Star Trek was an attempt to say that humanity will reach maturity and wisdom on the day that it begins not just to tolerate, but take a special delight in differences in ideas and differences in life forms. If we cannot learn to actually enjoy those small differences, to take a positive delight in those small differences between our own kind, here on this planet, then we do not deserve to go out into space and meet the diversity that is almost certainly out there.[ii]

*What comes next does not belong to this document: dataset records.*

First-principles data

- a-InGaZnO4 (cooling rate 3 K/ps), pristine, quenched model 5: LAK ΔSCF on r2SCAN geometries (remark: such values missed their lab check; a learned potential made the glass) change in the mean binding-energy difference O 1s less In 3d (relative to crystalline In2O3) 0.18 eV, change in the mean binding-energy difference O 1s less Ga 2p (relative to crystalline β-Ga2O3) -0.20 eV, change in the mean binding-energy difference O 1s less Zn 2p (relative to crystalline ZnO) -0.13 eV
- amorphous HfO2 surface bearing 6.7 OH groups per nm², HfCl4 adsorbed on a full inhibitor layer of butylamine (bound by BuNH2 + OH* → C4H10N* + H2O; 4.2 per nm²), less one molecule per cell,, slab cell with a surface area of 1.19 nm²: HSE06-D3(BJ)//r2SCAN+rVV10 (remark: not checked against measurements; includes a rearrangement of the surface; one patch of a glass that a learned potential made) molecular adsorption energy (negative if bound) -2.23 eV
- Al(OH) + F⁺ + 2e⁻ channel in the electron ionization of gas-phase AlF(OH): CCSD(T)//ωB97X-D3(BJ) (remark: not checked against measurements) thermochemical threshold energy at 0 K 21.95 eV
- gas-phase reaction Fe(chd)(CO)3 → Fe(CO)3 + chd, chd: 1,3-cyclohexadiene: a collision-limit estimate on CCSD(T)//PBE0-D3(BJ) (remark: not checked against measurements; a large T1 diagnostic) log10 of an upper bound on the high-pressure rate constant in s⁻¹ (200 °C) -14.1, log10 of an upper bound on the high-pressure rate constant in s⁻¹ (300 °C) -7.9, log10 of an upper bound on the high-pressure rate constant in s⁻¹ (400 °C) -3.5
- Ta single atom + V_S(top) in free-standing 1H-WS2 monolayer: RPBE on r2SCAN+rVV10 geometries (remark: not checked against measurements; from below, a trap on the path costs more to leave) barrier to pass through the sheet from where it lands (from above) 3.85 eV, barrier to pass through the sheet from where it lands (from below) 0.73 eV
- gas-phase reaction Zr(OiPr)4 + H2O → Zr(OH)(OiPr)3 + iPrOH: r2SCAN-D4//PBE0-D3(BJ) (remark: not checked against measurements; the saddle lies below the separated products; the reactants first form a complex; the barrier from the reactants' complex may be much higher) activation enthalpy at 298 K (one step, from separated reactants) -23.5 kJ/mol
- amorphous In-Ga-Zn-O (In:Ga:Zn = 5:1:3), Zn atom (bonded to 4 O; 3.88 Å from the defect) at interstitial H (charge +1; as a hydroxyl; nearest metals Zn at 2.2 Å, Ga at 2.5 Å, In at 2.7 Å, In at 2.7 Å and In at 2.7 Å): r²SCAN (remark: not checked against measurements; a learned potential made the glass; the structure isn't a minimum in HSE06; without the cell's charged background, about 0.2 eV higher per unit of positive charge; with the core hole its sign may differ) initial-state Zn 1s binding-energy shift (relative to its element's mean in the defect-free film) -0.10 eV, initial-state Zn 1s binding-energy shift (relative to the same atom without the defect) -0.02 eV
- gaseous N,N'-diisopropyl-N'',N''-dimethylguanidine (Hguan), C atom (bonded to 3 N), molecule in vacuo: RPBE ΔSCF on r2SCAN+rVV10 geometries core-level C 1s binding energy (from the vacuum level, calibrated to one measured line) 292.02 eV, core-level C 1s binding-energy shift (relative to C bonded to 4 H in gaseous CH4) 1.18 eV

Within PET-OMAD-S (machine-learned potential), NbAg (R-3m) is found to have an average volume per atom of 17 Å³/atom.
A sheet of Zr₂SSe₃ (on the lattice of Mo2SSe3) was studied in WC, where its computed electronic band gap equals 0.0 eV.
Within DFT-PBEsol, potassium hexafluoromolybdate(III) (K₃MoF₆) (Fm-3m, #225) is found to have an average volume per atom of 18 Å³/atom.
Within DFT-PBEsol, the gallium aluminum oxide Ga₃AlO₆ (R3, #146) (+3.6% uniaxial strain along [11-20]) is found to have an effective mass of electrons of 0.26 m_0.
Within DFT-r2SCAN, TiP₂S₆ (Fdd2, #43) is found to have an average volume per atom of 26 Å³/atom. When it is measured, the volume is 24.13 Å³/atom (diffraction).
Within DFT-PBE, the tungsten molybdenum silicide W₃Mo₂Si₁₀ (C2/m, #12) (remark: doubtful: it includes the strain energy of another functional's geometry) is found to have a ΔHf of -0.4 eV atom⁻¹.
LiCdPtSn (F-43m) was studied in DFT-PBEsol, where its ΔHf equals -0.5 eV atom⁻¹.
FeRu intermetallic (Pm-3m, #221) was studied in DFT-r2SCAN, where its net spin moment equals 0.0 Bohr magnetons per atom.
Within DFT-PBEsol, zircon (ZrSiO₄) (+1.5% biaxial strain in the (100) plane) is found to have an average volume per atom of 11 Å³/atom. As measured, unstrained ZrSiO4 (I41/amd) has a volume of 10.94 Å³/atom (diffraction).
Al₂In₂N₃Sb (P3m1, #156) was studied in DFT-r2SCAN, where its N(E) within ~0.2 eV of EF equals 0.121 states/eV per atom.
FeCoNi (P3m1) was studied in MACE-MPA-0 (machine-learned potential), where its ΔHf equals 0.0 eV atom⁻¹.
the sodium copper scandium fluoride Na₂CuScF₆ (Fm-3m, #225) was studied in DFT-PBE (remark: doubtful: the gap is so narrow that the bands may be crossed or inverted), where its computed min. direct gap equals 0.271 eV.
the barium strontium hafnium oxide BaSrHf₂O₆ (Cmmm, #65) (+1.5% uniaxial strain along [100], other dimensions held) was studied in DFT-PBEsol, where its E_strained − E_unstrained equals 2.722 meV per atom and its uniaxial stress σ (positive in tension) equals 4.359 GPa.
PbSi5Ge6 (Cm) was studied in vdW-DF-cx, where its average volume per atom equals 23 Å³/atom.
the indium gallium aluminum nitride In₂GaAlN₄ (P3m1, #156) (-1.2% uniaxial strain along [0001]) was studied in DFT-PBEsol, where its unit-cell parameter a equals 3.344 Å, its cell length c equals 10.81 Å, its calculated density equals 6.065 g/cm^3, its mean NN distance equals 1.984 Å, its shortest bond length from N to its first coordination sphere equals 1.878 Å and its distance from nitrogen to the furthest atom in its first coordination sphere equals 2.173 Å.
In₈P₃As₅ (Pm, #6) was studied in PET-OMat-S+D3(BJ) (machine-learned potential), where its lowest zone-center optical phonon frequency (negative if imaginary) equals 34.31 cm⁻¹.
Within DFT-PBEsol, the yttrium gallium aluminum oxide Y₂GaAlO₆ (P-6m2, #187) (remark: without LO-TO splitting) is found to have a maximum zone-center phonon frequency (no LO-TO splitting) of 810 cm⁻¹.
Within DFT-HSE06, ScYSi₂O₇ (C2, #5) (+2% biaxial strain in the (001) plane) is found to have a computed min. direct gap of 6.449 eV.
Within DFT-PBEsol, LiPSe₂ (Cc, #9) is found to have a calculated density of 4.042 g/cm^3, a mean NN distance of 2.377 Å, a unit-cell parameter a of 12.00 Å, a lattice parameter b of 5.401 Å, a cell length c of 5.399 Å and a β (conventional cell) of 113.1 deg.
Ti₃MoAl₈ intermetallic (Imm2, #44) (-3% uniaxial strain along [100], other dimensions held) was studied in PET-OMat-S (machine-learned potential), where its E_strained − E_unstrained equals 7.270 meV per atom and its uniaxial stress σ (positive in tension) equals -5.160 GPa.
zincblende SiGe was studied in DFT-r2SCAN, where its polycrystalline longitudinal sound velocity equals 6.598 km s⁻¹, its transverse acoustic velocity vT in polycrystalline form equals 4.016 km s⁻¹ and its Debye temperature (elastic) equals 475.8 K.
Within MACE-MPA-0 (machine-learned potential), lanthanum copper oxyselenide (LaCuOSe) (P4/nmm, #129) (+1% biaxial strain in the (110) plane) is found to have an average volume per atom of 19 Å³/atom. Measurements on unstrained LaCuOSe (P4/nmm) find a volume of 18.19 Å³/atom (diffraction).
Within SevenNet-l3i5 (machine-learned potential), the lanthanum bismuth antimonide La₄BiSb (Cmcm, #63) is found to have a Voigt–Reuss–Hill shear modulus of 15.12 GPa, a polycrystalline Young's modulus (Hill) of 41.27 GPa, a highest zone-center phonon frequency of the computed cell of 110.8 cm⁻¹ and a total-energy difference E − E(ordered I4mm) of 3.874 meV per atom.
TiMg₂SiO₆ (R3, #146) was studied in DFT (LDA), where its computed electronic band gap equals 3.3 eV.
Within TPSS, Pd2NiPtGe4 (Pm) (remark: doubtful: it includes the strain energy of another functional's geometry) is found to have a ΔHf of -0.4 eV atom⁻¹.
Within r2SCAN+rVV10, Ge₂SSe (Pm, #6) is found to have a shortest bond length from S to its first coordination sphere of 2.423 Å and a distance from sulfur to the furthest atom in its first coordination sphere of 2.454 Å.
zinc metavanadate (ZnV₂O₆) (C2, #5) (+0.8% biaxial strain in the (001) plane) was studied in DFT-PBE (remark: doubtful: this method may have relaxed the cell to another structure than the given one), where its distance from zinc to the furthest atom in its first coordination sphere equals 1.962 Å and its (001) out-of-plane strain equals -0.539 %.
Within DFT-PBE, CuAu-ordered Ga₂AsSb (P-4m2, #115) (+4.5% uniaxial strain along [001], other dimensions held) (remark: doubtful) is found to have a uniaxial stress σ (positive in tension) of 3.546 GPa.
Within DFT (LDA), Ge2VSbSe5 (P3m1) is found to have a DOS at EF of 0.326 states/eV per atom, a spin polarisation of the electronic states near the Fermi level of 99.98 % and a largest local magnetic moment (spin contribution) of 2.120 μ_B.
germanium(II) telluride (GeTe) (F-43m, #216) was studied in DFT-r2SCAN, where its computed electronic band gap equals 0.0 eV. In experiments on GeTe (R3m), the optical gap is 0.8 eV (crystalline, approximate absorption edge, probably Burstein-shifted above the true gap).
the strontium hafnium tin oxide Sr₂HfSnO₆ (P4/m, #83) was studied in DFT-PBEsol, where its bulk modulus K equals 161 GPa.
Within DFT-PBE, cadmium indium selenide (CdIn₂Se₄) (Fd-3m, #227) (on the lattice of CdIn2S4) (remark: doubtful) is found to have a low-frequency dielectric constant of 13.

I love the crew of that ship, and that original show, but my biggest love affair actually comes much later in the history of the franchise, a full generation later, when we meet Captain Jean Luc Picard, and the equally diverse crew of the Enterprise D. And one of the reasons I love Star Trek: The Next Generation, and actually much of what followed in Deep Space Nine, Voyager and, yes, even Enterprise, is that the franchise really demonstrates how Science Fiction does function as a thought experiment; examining, interrogating and testing ideas.

For me, the best Star Trek is that which actually turns its interrogative gaze back on Roddenberry’s seemingly Utopian dream. There are episodes which gently ask the audience how successful this futuristic society really is. For instance, some return to the Federation’s core mantra – ‘to embrace diversity in all its forms’, and ask: by no longer remarking upon difference, to what extent has the Federation actually erased difference?

The Federation prides itself on incorporating new worlds as it expands for the good of the many, but, as some of the later films explore, this involves the complicit subjugation of these new worlds to a single government, which begs the question: is the Federation a useful and progressive alliance or a tyrannical super state (a question I’m sure many of you will remember from our own politics during the summer of 2016)?

And most intriguingly, how different is the Federation from its arch enemies, a techno-organic species known as the Borg, who ‘assimilate’ all other alien races into their own as they spread across the galaxy. On paper, their famous catch-phrases look totally antithetical to Starfleet’s core values. The Borg tell their prey: ‘You will be assimilated’, or, ‘We will add your distinctiveness to our own’ (or, perhaps most famously, ‘Resistance is futile’). But how actually different is ‘your distinctiveness will be added to our own’ from ‘we embrace diversity in all its forms’, because ultimately, if you join the Federation you become part of a growing homogenous culture.

I love Star Trek because it not only challenges us, it challenges itself; it dares to subject its own ethos to the same scrutiny as that which it seeks to trouble. It isn’t content simply destabilizing racism, xenophobia and intolerance, it is just as interested in questioning our ideas of progress, liberty and tolerance. And that’s why, quite frankly, I don’t think there’s anything else like it.

[i] Ray Bradbury, ‘Introduction’, Analog Science Fact/Fiction, No. 5 April 1973.